GridEngine Queue Layout
Last modified: 10/29 16:27
It is really no longer necessary to discuss queues in the traditional sense. In the past, we would create queues based on pools of hardware resources. If a user wanted to utilize a particular hardware resource, he or she would request the appropriate queue. Most times, however, what the user wants and what is best for the user or what is best for all users are not necessarily the same. Allowing individuals to dictate where their jobs will run will inevitably lead to throughput problems since it would be unreasonable to expect the users to understand the complete state and behavior of the scheduler.
We have followed tradition, however, and have created at least one queue per hardware resource. We shall call these "sub-clusters". Each sub-cluster was originally an entire cluster that had to be managed and administered separately. We've now integrated all of these hardware resources into a single accessible network and we've kept with GridEngine for managing those resources.
Here is a run-down of how jobs make their way through the queue:
- When a job is submitted, it is checked to see if it is eligible to run in a particular queue. If it is not, the scheduler moves on to the next queue.
- When the scheduler finds a queue that a job is eligible to run in (this is via Access Control Lists), it then determines if the requested hardware requirements of the job (see Using Complexes match up with the resources the queue provides. If it does, the job is executed if there are available resources.
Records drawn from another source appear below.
DFT results

(NbxCr1−x)2AlC (x = 0.25) (P63/mmc, no. 194), random mixed crystal by r2SCAN -> cell volume per atom 12.3 Å³ per atom
NiSb3 (Im-3, no. 204), (100) surface plane, terminated by a half-occupied layer of Sb, with Sb and Ni beneath by r2SCAN -> E_vac − EF 4.51 eV
chalcopyrite CdP2Sn (I-42d, no. 122), P antisite on the Cd site (P_Cd), in the growth regime where the defect forms most readily by r2SCAN+rVV10 with HSE06 band edges -> midgap formation energy 1.95 eV
KDyS2 (R-3m), Co on Dy's site by r2SCAN+rVV10 with HSE06 band edges (remark: further charges may be stable) -> luminescence band width at 300 K for capture of an electron by the defect with charge +1 0.34 eV
O6Si2Zr (C2/c, no. 15), substitutional Co on the Zr site (Co_Zr) by r2SCAN with HSE06 band edges (remark: further charges may be stable) -> emission FWHM at 300 K for hole capture in charge state -2 0.70 eV
Bi4O7 (P-1, no. 2), substitutional C on the O site (C_O), Wyckoff position 2i (0.11, 0.91, 0.77), chemical potentials set by the decomposition products by r2SCAN with HSE06 band edges (remark: further charges may be stable) -> charge-state +2 formation energy (EF at the VB maximum) 3.91 eV, charge-state +1 formation energy (EF at the VB maximum) 4.82 eV, charge-state 0 formation energy (EF at the VB maximum) 5.83 eV
gamma-Bi2O6W, O vacancy defect (Vac_O), 4a site (0.24, 0.5, 0.78), most favorable growth conditions for the defect by r2SCAN with HSE06 band edges (remark: further charges may be stable) -> midgap formation energy -0.67 eV
Cl4MnSn (Pmn21, no. 31) by r2SCAN+U+rVV10 -> E_exfol 16.3 meV/Å^2, E_exf per atom 98 meV/atom, exfoliation energy without layer relaxation 19.7 meV/Å^2, monolayer ionization energy 6.99 eV
BiCuO8W2 (P-1, no. 2), (101) surface plane, O-terminated, with O and O beneath, from the bulk band edges by HSE06 -> valence band maximum below the vacuum level 6.26 eV
SrCaLaBiO6 (Pc), (010) surface, ending in O over O and LaO, from the bulk band edges by HSE06 -> conduction band minimum below the vacuum level 3.13 eV
epsilon-Fe2N (P-31m), (11-21) surface, ending in half a plane of N over 3 Fe by r2SCAN -> surface energy γ 1.14 J m-2
Al2NSc6 (Fm-3m, no. 225), (110) surface plane, terminated by 4 Sc, with Sc2Al2N beneath by r2SCAN -> E_vac − EF 3.16 eV
As6Ca5Sn2 (Pbam, no. 55), Ca diffusing interstitially, ion charge: 2, path: the easiest by HSE06 on a learned potential's paths -> migration barrier Em 0.75 eV
TlMo3Se3 (P63/m), (11-20) surface, ending in Se (out of MoSe) over Se, Mo (out of MoSe) and Se by r2SCAN -> out-of-plane displacement of outer selenium atoms (positive away from the slab centre) -0.02 angstrom
YVxCr1−xO3 (x = 0.5) (Pnma, no. 62), random mixed crystal by r2SCAN+U -> average magnitude of the local Cr spin moment (atomic spheres) 2.38 μB, average magnitude of the local V spin moment (atomic spheres) 1.47 μB
sinoite (N2OSi2), O antisite on the N site paired with H in an interstitial position (O_N–H_i) by HSE06 (remark: O_N–H_i(+2) is lower with its parts further apart; shallow levels aren't counted) -> upper limit of the stable charge-state range 2 e
orthorhombic Ca2Si, substitutional B on the Si site (B_Si) by r2SCAN with HSE06 band edges -> acceptor level (0/−) above Ev 0.41 eV, acceptor level (0/−) below Ec 0.30 eV
Ba2La2Se5 (Cmce, no. 64), (001) surface plane, terminated by a half-occupied layer of Ba2Se, with LaSe2 beneath, from the bulk band edges by HSE06 -> valence band maximum below the vacuum level 4.46 eV
CaO4Y2 (Fd-3m, no. 227), (111) surface plane, terminated by a half-occupied layer of Y, with Ca beneath by r2SCAN -> height of occupied surface states above the valence-band maximum (VBM) 0.53 eV, unoccupied surface-state depth (Ec − Ess) 2.53 eV, half the trace of the surface stress tensor (tensile positive) -1.3 N/m
ordered ZnTe0.125Se0.875 (F-43m, no. 216), substitutional F on the Se site (F_Se), Wyckoff position 24g (0.5, 0.25, 0.25) by r2SCAN with HSE06 band edges -> transition level (+/−) above Ev 1.67 eV, transition level (+/−) below Ec 0.45 eV
RbTiO(PO4) (Pna21), interstitial O by r2SCAN with HSE06 band edges -> no-phonon line energy for electron trapping by the defect in charge state +1 3.15 eV, relaxation energy E_rel (electron capture, initial charge +1) 1.44 eV, average phonon energy ⟨ħω⟩ for electron trapping at a defect of charge +1 84 meV, lower limit on the Huang–Rhys factor for electron capture by a center of charge +1 17.2, classical barrier for nonradiative electron capture in the +1 charge state 0.50 eV, emission peak energy for radiative electron capture in charge state +1 1.70 eV
CdCsErTe3 (Cmcm, no. 63), Cd antisite on the Cs site (Cd_Cs) by r2SCAN+rVV10 with HSE06 band edges -> luminescence band width at 300 K for capture of an electron by the defect with charge 0 0.46 eV
ZnxPb1−xTe (x = 0.857) (F-43m, no. 216), random mixed crystal by r2SCAN+rVV10 (remark: The cell didn't keep the structure that is given, since its atoms moved up to 1.4 Å from their sites, so its values are those of a distorted form) -> average Zn–Te bond length 2.65 angstrom, average Pb–Te bond length 3.09 angstrom
CuGeS7Y3 (P63, no. 173), (10-10) surface plane, terminated by a half-occupied layer of Cu, with 2 S beneath, from the bulk band edges by r2SCAN -> conduction band minimum below the vacuum level 3.55 eV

If it does not match or if the chosen queue does not have available resources, the scheduler will try the next queue.
This behavior progresses down the list of queues which are set up in a particular order:
- High-priority access-controlled queues are checked first
- Normal-priority, open-use queues are checked next
- Low-priority, open-use queues are checked last if the user requests
The following queues are available:
| Order | Name | Priority | Hardware Description (per node) | Nodes |
| 0 | mri.q | High | 16.0 GB RAM, 2 x Xeon X5460, Quad-Core | 115 |
| 1 | canaima.q | High | 4.0 GB RAM, 2 x Opteron 246, GigE | 26 |
| 2 | brca.q | High | 4.0 GB RAM, 2 x Opteron 246, GigE | 13 |
| 4 | aetm.q | High | 8.0 GB RAM, 2 x Opteron 2220, InfiniBand | 12 |
| 5 | chandra.q | High | 8.0 GB RAM, 2 x Opteron 2220, InfiniBand | 10 |
| 6 | msl.q | High | 16.0 GB RAM, 2 x Opteron 2384, Quad-Core, InfiniBand | 36 |
| 6 | ipn.q | High | 24.0 GB RAM, 2 x Opteron 2427, Six-Core, InfiniBand | 38 |
| 49 | rcnib2.q | Normal | 16.0 GB RAM, 2 x Xeon X5460, Quad-Core | 5 |
| 50 | enviro.q | Normal | 8.0 GB RAM, 2 x Opteron 248, Myrinet | 24 |
| 51 | rcnib.q | Normal | 16.0 GB RAM 2 x Opteron 2220, InfinIband | 38 |
| 53 | rcnsm_8way.q | Normal | 32.0 GB RAM 4 x Opteron 880, Dual Core | 1 |
| 54 | 16way_sparc.q* | Normal | 64.0 GB RAM 16 x UltraSPARC III | 1 |
| 99 | ib_low_pri2.q | Low | 16.0 GB RAM 2 x Xeon X5460, Quad-Core | 115 |
| 100 | mx_low_pri.q | Low | 4.0 GB RAM, 2 x Opteron 246, Myrinet | 12 |
| 101 | ib_low_pri.q | Low | 8.0 GB RAM, 2 x Opteron 2220, InfiniBand | 22 |
| 102 | gb_low_pri.q | Low | 4.0 GB RAM, 2 x Opteron 246, GigE | 39 |
* SPARC users should specify -l arch=sparc-sol64
Remember, there is no need to manually specify -q [queue_name.q] if you have correctly identified the requirements for your job. The scheduler will run your job on the best possible hardware given your job requirements and permissions regardless of queue.